Structural exclusion in the economy

According to Nzimande, the government had failed to confront the structural roots of unemployment and poverty, particularly among young people.

“It is artificial to speak of growth and jobs when trends are showing clearly that the unemployment of youth stands at 43% and is likely to rise by the end of the year,” he said.

“Millions of young people, children from the working class, remain trapped in poverty with no hope of meaningful opportunities.”

He further accused the government of failing to tackle “structural exclusion” in the economy, arguing that the concentration of wealth continued to block meaningful transformation of ownership and productive resources.

“The concentration of wealth means there is little chance to transform ownership of land, capital, and productive resources.

“Growth that benefits only the elite is anti-black and anti-child. The economy must serve the majority, not the entitlement of the few.”

Nzimande also turned his criticism toward the governing coalition’s partners, claiming the government of national unity (GNU) lacked ideological coherence and was undermining transformation.

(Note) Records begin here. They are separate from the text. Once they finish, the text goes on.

Neural-network predictions for real and hypothetical materials (not calculations):

According to ML-r²SCAN, Hf2CoCu (P4/mmm) has a cohesion energy of 5.59 eV atom⁻¹.

According to ML-r2SCAN+rVV10, CuCdSe (P2_1/m) has a cohesion energy of 3.00 eV atom⁻¹.

At the ML-r2SCAN+rVV10 level, K3RbMo2S8 (P-3m1) shows a cohesion energy of 3.96 eV atom⁻¹.

According to ML-r²SCAN, Ba2Ca2AlGaCu6Si8 (P-4m2) has a cohesion energy of 4.10 eV atom⁻¹.

At the ML-r²SCAN level, Ba9Ga3Fe (P2) shows a cohesion energy of 2.50 eV atom⁻¹.

According to ML-r²SCAN, hafnium pyrovanadate (P2_1) has a cohesion energy of 6.44 eV atom⁻¹.

At the ML-r2SCAN+rVV10 level, Ba4RhO2 (Cmcm) shows a cohesion energy of 4.58 eV atom⁻¹.

According to ML-r2SCAN+rVV10, Bi2Mg10Te7 (P2_1) has a cohesion energy of 2.98 eV atom⁻¹.

According to ML-r2SCAN+rVV10, Ag22Mn14Be8S9 (Amm2) has a cohesion energy of 3.62 eV atom⁻¹.

According to ML-r²SCAN, SrPt3Ga2 (P6/mmm) has a cohesion energy of 5.04 eV atom⁻¹.

At the ML-r²SCAN level, SrPb (I41/acd) shows a cohesion energy of 2.93 eV atom⁻¹.

At the ML-r²SCAN level, Np5Nb10N4O8 (P6_3mc) shows a cohesion energy of 6.79 eV atom⁻¹.

According to ML-r²SCAN, Ga2AgBi2TeAu10 (I4/mmm) has a cohesion energy of 3.16 eV atom⁻¹.

According to ML-r²SCAN, V2MoSi2 (C2/m) has a cohesion energy of 5.37 eV atom⁻¹.

According to ML-r²SCAN, Ca2YSc4Ge2Au3 (P3m1) has a cohesion energy of 4.37 eV atom⁻¹.

According to ML-r²SCAN, KLiPo2H2O6 (P42/mnm) has a cohesion energy of 3.55 eV atom⁻¹.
{"compound": "Pm-3m BaZrO3(110) on P-4m2 Ga2AsP(001) [zincblende (100)], fit 4", "method": "ML-r2SCAN+rVV10 with HSE06 band edges", "VBM of the film relative to the substrate [eV]": -3.32}
{"compound": "SrCu₂O₂(100)/rhombohedral LaAlO₃(011̄2) heterojunction", "method": "ML-r2SCAN+rVV10 with HSE06 band edges", "VBM of the film relative to the substrate [eV]": 1.14}
{"compound": "BAs(111)B/SnO₂(100) heterojunction", "method": "ML-r2SCAN+rVV10 with HSE06 band edges", "VBM of the film relative to the substrate [eV]": 3.28}
{"compound": "SrZn₂As₂(0001)/PbZrO₃(001) heterojunction", "method": "ML-r2SCAN+rVV10 with HSE06 band edges", "VBM of the film relative to the substrate [eV]": 2.35}
{"compound": "Sc₂Si₂O₇(110)/SnSb₂Te₄(0001) heterojunction", "method": "ML-r2SCAN+rVV10 with HSE06 band edges", "VBM of the film relative to the substrate [eV]": -3.69}
{"compound": "KMnF₃(100)/RuS₂(100) heterojunction", "method": "ML-r2SCAN+rVV10 with HSE06 band edges", "VBM of the film relative to the substrate [eV]": -0.24}
{"compound": "P3121 Te(10-10) on P63mc GaN(11-20)", "method": "ML-r2SCAN+rVV10 with HSE06 band edges", "VBM of the film relative to the substrate [eV]": 1.61}
{"compound": "R-3m RbTbS2(0001) on R-3m MgAl2Se4(0001)", "method": "ML-r2SCAN+rVV10 with HSE06 band edges", "remark": "4f levels left out", "VBM of the film relative to the substrate [eV]": 1.71}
the a-HfO2–Ti3Hf interface, interfacial oxygen 7 nm⁻² was studied in ML-r2SCAN meta-GGA (remark: a learned potential made the glass; this method failed a lab check), where its WF_eff equals 3.57 eV.
Within ML-r2SCAN meta-GGA, the a-HfO2–Mo3Ru interface (remark: a learned potential made the glass; this method failed a lab check) is found to have a WF_eff of 3.93 eV.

{"formula": "LiTl2IF6", "sg": "C2/m, monoclinic", "xc": "ML-r²SCAN+rVV10", "estimated smallest direct gap including spin–orbit coupling (SOC) [eV]": 2.69}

“The GNU has no shared vision and ideological beliefs. The DA, Freedom Front Plus, AfriForum and your partners want to maintain the status quo.

“You appointed DA ministers in strategic departments with the sole purpose of undermining the developmental agenda.”

He singled out the education sector, arguing that current policy direction had failed to reposition education as a tool to transform social and economic power relations.

“Education has not advanced the fundamental role of government in using education to change societal power structures. Power relations shall continue in favour of the few.”

Decline in service delivery

Nzimande expressed that the president’s appeals for hope and unity seemed hollow in the face of deteriorating service delivery in housing, schooling, and infrastructure, especially in rural and working-class communities.

He said: “You say we must still have hope that we shall have shelter for all. No, Mr President. There is a decline in the delivery of quality housing, and facilities are inadequate across the country.”

He cited conditions in rural provinces, including Limpopo, as evidence of widening inequality between policy promises and lived reality.

“How are we ashamed when villages in Limpopo remain the only living example of underdevelopment, yet you are talking of growth?

“Primary school infrastructure is deteriorating. There is no furniture. Facilities are inadequate across the country.”

The address triggered several interjections and procedural interruptions in the chamber, with presiding officers urging members to allow debate to proceed without points of order.

Despite the disruptions, Nzimande concluded by insisting that the SONA had failed to convince citizens that the government possessed a coherent plan to reverse economic stagnation and social inequality.

“You speak of addressing inequality and injustice,” he said. “But when we critically analyse it further, we have found it to be a fallacy.”